The AirAsia Group CEO said he would forever regret the decision, adding that he was reacting to protect the company.
“Foolishly, I thought by doing the video, which I felt was fairly neutral and factual, and the flight from Kota Kinabalu would appease the government.
“I also thought it will protect the jobs of all staff, more importantly the very essence of allowing 18 million people to fly every year at low fares,” he said in a video posted on his Facebook page yesterday.
Najib had returned to Kuala Lumpur on May 7 from his two-day visit to Sabah in an AirAsia jet featuring Barisan Nasional’s election slogan “Hebatkan Negaraku” (Make my Country Great). Fernandes accompanied him on the flight.
Fernandes said he buckled at a crucial moment in the country’s history and it was only right to explain what had happened over the last few weeks.
“When Tan Sri Rafidah (Aziz) started getting involved with Pakatan Harapan campaigns through her social media and ceramah, I was asked to remove her as chairman of AirAsia X. I refused to do so because I thought it was not the right thing to do.
“I came under intense pressure day by day as Rafidah became more involved in the campaign. As her impact and popularity grew, the pressure grew exponentially.
“It was getting harder and harder to resist the pressure from the Prime Minister’s Office. I stood firm and never mentioned to Rafidah to step down from the board of AirAsia X because I believed it was just not the right thing to do,” he said.
Fernandes also explained AirAsia’s decision to add more flights at low fares for the people to fly back and vote in the general election.
“I knew it wouldn’t be popular with the government but I felt as an airline, we had to serve the people. And this time, people really wanted to go back.
“In the previous elections, AirAsia was not a large airline and we could not make a difference.
“So, we added 120 extra flights which would have carried 26,000 people on top of our normal flights and reduced our ticket prices to make it more affordable.

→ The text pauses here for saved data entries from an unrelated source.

Calculations on S substituting for Ni at the coincidence interface of NiAl(110) with bcc Ta(110) (substituting on the most open Ni site, one solute atom per 0.70 nm², matched at 2:3 surface cells, rotated by 0°, Ta strained by 0.1% and 0.1%) with r²SCAN (remark: not checked against measurements; an idealized interface, with no sites tried inside the Ta; the solute relaxes over 1 Å off that site) yield an impurity segregation energy with respect to a substitutional lattice site in bulk NiAl (negative if bound) of -2.48 eV.
With DD-PBE0, we obtain for N on O's site in amorphous In2O3 (at an O site originally bonded to In at 2.09 Å, In at 2.14 Å, In at 2.17 Å) (remark: a learned potential made the glass; not checked against measurements, and a related check on crystals missed; a single hole may be bound too weakly; one site in one model) an Ec − ε(+/0) of 0.03 eV, an Ec − ε(0/−) of 0.23 eV, an ε(+/0) − Ev of 2.58 eV and an ε(0/−) − Ev of 2.37 eV.
Calculations on the gas-phase reaction Pt(MeCp)2 → Pt(MeCp) + MeCp with ωB97M(2)//PBE0-D3(BJ) (remark: not checked against measurements) yield an enthalpy of bond dissociation at 298 K of 363.1 kJ/mol.
Calculations on an anatase TiO₂ supercell of 8 formula units with 1 N and 1 F substituting for O (lowest arrangement found, stress-free, space group Cmm2, the ideal anatase cell's axes a ≤ b, single domain at 0 K and fixed strain) with r2SCAN+rVV10 with PBEsol's Born charges and ε∞ (remark: this method missed its lab check) yield a ⟨εs⟩ of 46.5, an a-axis static dielectric constant of 52.6, a static permittivity εb of 60.6 and a static εr along c of 26.2.
With r2SCAN on HSE06 geometries, we obtain for a Ge atom occupying a Hf lattice site in monoclinic HZO (No. 7) (polar orthorhombic phase, Hf and Zr in alternate (001) planes, charge +1, spin 1/2, about C1 symmetry, nucleus: O with 2 Hf at 2.05 to 2.13 Å and 1 Zr at 2.17 Å, 4.99 Å from the atom with the most spin) a ¹⁷O quadrupole coupling constant of 0.85 MHz and a net spin within the atom's Voronoi cell of 0.028 electrons.
With optB88-vdW//rev-vdW-DF2, we obtain for HN(CH₃)₂ on tetragonal MoSi₂(112) with Si termination (remark: the same calculation in rev-vdW-DF2 missed its lab check on binding energies) a harmonic free energy of adsorption at 10 Pa and 200 °C of -0.12 eV, a harmonic free energy of adsorption at 10 Pa and 300 °C of 0.14 eV and a harmonic free energy of adsorption at 10 Pa and 400 °C of 0.39 eV.
Calculations on one Ga atom on free-standing monolayer 1T-PtS2 with one S vacancy in the upper face with rev-vdW-DF2 on r2SCAN+rVV10 geometries (remark: the same calculation in r2SCAN+rVV10 missed its lab check; may not be converged) yield a saddle-point energy for permeation relative to the free atom of -1.03 eV and a saddle-point energy for permeation through the sheet, relative to an adatom on the pristine sheet of 0.75 eV.
Calculations on a gain peak (mostly the skeletal bend at N bonded to two C and Hf) in the infrared difference spectrum (after less before, reacting groups only, field normal to the surface, 20 cm-1 line width) of the step Ge-H* + Hf(NEtMe)4 → Ge-Hf(NEtMe)3* + HNEtMe on Ge(100)-(2×1), with one H on each dimer atom (1.3 nm² cell) with r2SCAN+rVV10 (remark: not checked against measurements; this method's intensities are noisy on Si and Ge, and weak ones by twofold or more; the product may have lower forms) yield an IR intensity gain per cell, expressed as a single line of equal peak height of 17 km/mol.
With HISS, we obtain for an O vacancy near the interface of monoclinic HfO2(001) on amorphous SiO2 (0.7 Å into the monoclinic HfO2 from interface 1) (remark: one site in one model; shallow levels aren't counted) a favoured charge state with the Fermi level at the valence band edge of monoclinic HfO₂ of 2 e and a most stable charge state with the Fermi level at the conduction-band minimum of monoclinic HfO₂ of 0.00 e.
Calculations on an O atom (bonded to 4 Zn at 1.96 to 2.09 Å) in a-In–Ga–Zn–O with cation ratio In:Ga:Zn = 1:1:2 (no defects, quench #3) with LAK on r2SCAN geometries (remark: such values missed their lab check; a learned potential made the glass) yield a NQCC C_Q for ¹⁷O of 4.34 MHz.
Calculations on the gas-phase reaction Al(CH3CH(CH3)O)(CH3)2 + Si(O)(OSiH3)3 → Al(CH3CH(CH2)O)(CH3)2 + Si(OH)(OSiH3)3 (second reactant: a molecular model of a non-bridging oxygen, which is an Si-O radical; surface modeled: silica) with transition-state theory with Eckart tunneling on PBE0-D3(BJ)//ωB97X-D3(BJ) (remark: not checked against measurements; in ωB97M-V at 300 °C it's limited by collisions, so only an upper bound; the pair has a much lower bound form, so the molecule may stay on the site instead; overstated, as the saddle lies below the reactants; the pair may be trapped as a complex) yield a base-10 logarithm of the limiting high-pressure rate constant k∞ in cm³ molecule⁻¹ s⁻¹ at 100 °C of -9.6, a base-10 logarithm of the limiting high-pressure rate constant k∞ in cm³ molecule⁻¹ s⁻¹ at 200 °C of -9.5, a base-10 logarithm of the limiting high-pressure rate constant k∞ in cm³ molecule⁻¹ s⁻¹ at 300 °C of -9.5 and a base-10 logarithm of the limiting high-pressure rate constant k∞ in cm³ molecule⁻¹ s⁻¹ at 400 °C of -9.5.
With r2SCAN on r2SCAN+rVV10 geometries, we obtain for the reaction B-O + NH3 → B-NH2 + H-O of one molecule with one B-O bond in B-doped silica glass with B/Si = 4/15 (simulated as Si₃₀B₈O₇₂) (for cleavage of one typical 1.36 Å bond between the B under attack (bound to 3 O) and the departing O (bound to 1 B and 1 Si, bond angle 143°)) (remark: not checked against measurements; the glass is a bond-switching model) a pre-reaction complex (PRC) formation energy from the free gas molecule and the empty glass host of -0.60 eV.
Calculations on the Rh vacancy on the Si-terminated (001) surface of MnP-type RhSi (bulk-truncated surface, most stable termination) with GGA-PBEsol (remark: not checked against measurements; may depend on the cell's size; may not be converged with the cell's size; this ideal face wouldn't be stable in equilibrium) yield an E_f,eff (300 °C, stoichiometric bulk reference) of -0.20 eV.
Calculations on cubic rhodium (No. 225) (pulled along [100] under a steady isostatic pressure of 4 GPa, otherwise free to deform, stress and strain zeroed after pressurization) with r²SCAN (remark: run without spin, though a magnetic state lies lower at the highest stress; past the first instability in r2SCAN) yield a min. Rh-Rh distance at max. stress (neighbors defined at zero strain) of 2.5 Å and a maximum Rh-Rh distance at maximum stress among pairs that are neighbors at zero strain of 3.07 Å.
Calculations on interstitial Fe in alpha-quartz silica (No. 154) (global-minimum configuration found for each charge state) with r²SCAN (remark: the supercell may bias an open shell's anisotropy; not checked against measurements) yield a P_min (q = +2, EF at VBM), lowest principal value of the elastic dipole tensor Pij (P > 0 for expansion) of -1.2 eV, an elastic dipole P_mid (intermediate eigenvalue, positive for outward expansion of the crystal), charge +2, EF = VBM of -0.5 eV and a maximum principal elastic dipole, charge +2, EF − E_VBM = 0 (positive for expansion) of 4.7 eV.
With r²SCAN, we obtain for rock-salt titanium carbide (No. 225) an a-axis length of 4.328 Å. In the lab, it shows a = 4.327 Å (NaCl type, bulk).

“RM99 for flights in Peninsular Malaysia and RM129 for flights across to East Malaysia,” he said.
Unfortunately, he said, this put him under even more pressure when the government realised that the airline was ferrying so many voters.
“Within 24 hours, we were summoned by the Malaysian Aviation Commission (Mavcom) and told to cancel all those flights,” he claimed.
A Mavcom spokesperson issued a statement last night, saying that it had immediately commenced an investigation into these “serious allegations”.
“We will keep members of the public informed,” the spokesperson said.
Fernandes said he looked forward to a fantastic new Malaysia that would give everyone a chance.
“I will do my level best and put 150% in making up for this error of judgment to ensure AirAsia will continue to allow dreams to come true and to allow us to reach the true potential of what Malaysia wants to be.
“We will do our best to play that small little part.
“It is still the happiest day of my life that we have a new Malaysia that will give everyone an amazing chance to reach for the sky,” he said.